ECOWAS has lost much of its credibility in public and there is no doubt that the weakening of the regional bloc has considerably strengthened the confidence of the military rulers. They are now turning to Russia, Iran and Turkey for economic support. Other countries such as Morocco, Saudi Arabia, Qatar and the United Arab Emirates are also said to be interested in the Sahel region, where most people have adhered to the Islamic faith for centuries.

Russia, Iran and Turkey also continue to supply military equipment to the three countries. They know that the regimes urgently need support in their fight against the jihadists. Every now and then, there are successful strikes, but the terrorists fight back, decimating their troops.

Many eyes are now focusing on Nigeria as the leading power in the region. But President Bola Tinubu is keeping a low profile these days. Back in July 2023, shortly after the military seized power in Niger, he promised to send his troops there to reinstate Mohamed Bazoum, the deposed head of state. Now his reactions were more restrained, and he signalled readiness to talk to the renegade states.

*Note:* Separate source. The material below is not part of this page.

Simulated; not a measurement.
{"series": "Loss of OMe from Sn(OMe)Z3 as a radical, in the gas", "what_changes": "the ligand Z, which stays", "about": "These values are gathered from the members' own records, and the series may have further members that aren't given here. A pair of members is compared in the methods that have both. The methods disagree on it if two put it in opposite orders, each by more than any stated margin, and it's otherwise too close to tell if one is within that margin. Signs are counted likewise. A percentage is null where the mean size is within the margin. Agreement between methods doesn't show that they're right.", "quantities": [{"quantity": "the reaction's enthalpy at 298 K, in kJ/mol", "methods_and_checks": ["Single points, in Gaussian bases, on PBE0-D3(BJ) structures, with shared vibrational and spin–orbit terms. CCSD(T) is in a triple-zeta basis, with MP2's correction to quadruple zeta. A member may never have been made. The check that follows covers only the members that are marked as within it. On 36 measured main-group bond enthalpies (nearly all to H, halogens or alkyls, and none of them to Ga or In), ωB97M-V is off by a mean of 10 kJ/mol (3.1%), and passes the marks that were set beforehand."], "members": [{"member": "SnH3(OMe) (Z = H)", "ωB97M-V": 314.4, "PBE0-D3(BJ)": 300.2, "r²SCAN-D4": 295.6, "ωB97M(2)": 324.8, "CCSD(T)": 325.9}, {"member": "SnMe3(OMe) (Z = Me)", "ωB97M-V": 337.1, "PBE0-D3(BJ)": 321.1, "r²SCAN-D4": 316.3, "ωB97M(2)": 347.0, "CCSD(T)": 349.4}, {"member": "SnCl3(OMe) (Z = Cl)", "ωB97M-V": 293.9, "PBE0-D3(BJ)": 275.8, "r²SCAN-D4": 271.9, "ωB97M(2)": 308.8, "CCSD(T)": 310.0}, {"member": "Sn(OMe)4 (Z = OMe, methoxo)", "ωB97M-V": 297.2, "PBE0-D3(BJ)": 276.5, "r²SCAN-D4": 265.0, "ωB97M(2)": 309.4, "CCSD(T)": 315.8}], "agreement": {"margin": 4.0, "all methods": {"on_each_member's_sign": {"agree": 4, "disagree": 0}, "on_each_pair's_order": {"agree": 5, "disagree": 1}}, "PBE0-D3(BJ) against ωB97M-V": {"on_each_member's_sign": {"agree": 4, "disagree": 0}, "on_each_pair's_order": {"agree": 5, "disagree": 0, "too_close_to_tell": 1}, "mean_difference": -17.2, "mean_absolute_difference_as_percent_of_the_mean_size": 5.6, "mean_absolute_difference_in_changes_between_members_as_percent_of_their_mean_size": 14.7}, "r²SCAN-D4 against ωB97M-V": {"on_each_member's_sign": {"agree": 4, "disagree": 0}, "on_each_pair's_order": {"agree": 5, "disagree": 0, "too_close_to_tell": 1}, "mean_difference": -23.4, "mean_absolute_difference_as_percent_of_the_mean_size": 7.5, "mean_absolute_difference_in_changes_between_members_as_percent_of_their_mean_size": 28.2}, "ωB97M(2) against ωB97M-V": {"on_each_member's_sign": {"agree": 4, "disagree": 0}, "on_each_pair's_order": {"agree": 5, "disagree": 0, "too_close_to_tell": 1}, "mean_difference": 11.9, "mean_absolute_difference_as_percent_of_the_mean_size": 3.8, "mean_absolute_difference_in_changes_between_members_as_percent_of_their_mean_size": 11.4}, "CCSD(T) against ωB97M-V": {"on_each_member's_sign": {"agree": 4, "disagree": 0}, "on_each_pair's_order": {"agree": 5, "disagree": 0, "too_close_to_tell": 1}, "mean_difference": 14.6, "mean_absolute_difference_as_percent_of_the_mean_size": 4.7, "mean_absolute_difference_in_changes_between_members_as_percent_of_their_mean_size": 17.1}}}, {"quantity": "the length of the bond that breaks, in Å", "methods_and_checks": ["Relaxed in PBE0-D3(BJ), in the DFT code. On 33 measured gas-phase bond lengths, PBE0-D3(BJ) is off by a mean of 0.009 Å (0.5%), and passes the marks that were set beforehand."], "members": [{"member": "SnH3(OMe) (Z = H)", "PBE0-D3(BJ)": 1.97}, {"member": "SnMe3(OMe) (Z = Me)", "PBE0-D3(BJ)": 1.986}, {"member": "SnCl3(OMe) (Z = Cl)", "PBE0-D3(BJ)": 1.932}, {"member": "Sn(OMe)4 (Z = OMe, methoxo)", "PBE0-D3(BJ)": 1.945}]}]}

However, the three countries are not willing to hold talks with ECOWAS so far. Some hopes are pinned on Togo, as the country has acted as a mediator in the past. In any case, ECOWAS has great interest in bringing back the defectors. It is worth noting that by mid-February the ECOWAS Commission had not yet received any formal notification of their intention to withdraw, so it declared withdrawal decisions “null and void”.

Until now, it looked as if the three heads of state wanted to remain members of the CFA franc zone for fear of currency chaos. But in mid-February, Niger’s General Tiani declared on the country’s public television that his ultimate goal was to abolish the “currency of colonisation” and join a new currency zone with Burkina Faso and Mali. Nobody really knows where the Sahel region is heading.

Karim Okanla is a media scholar and freelance writer from Benin.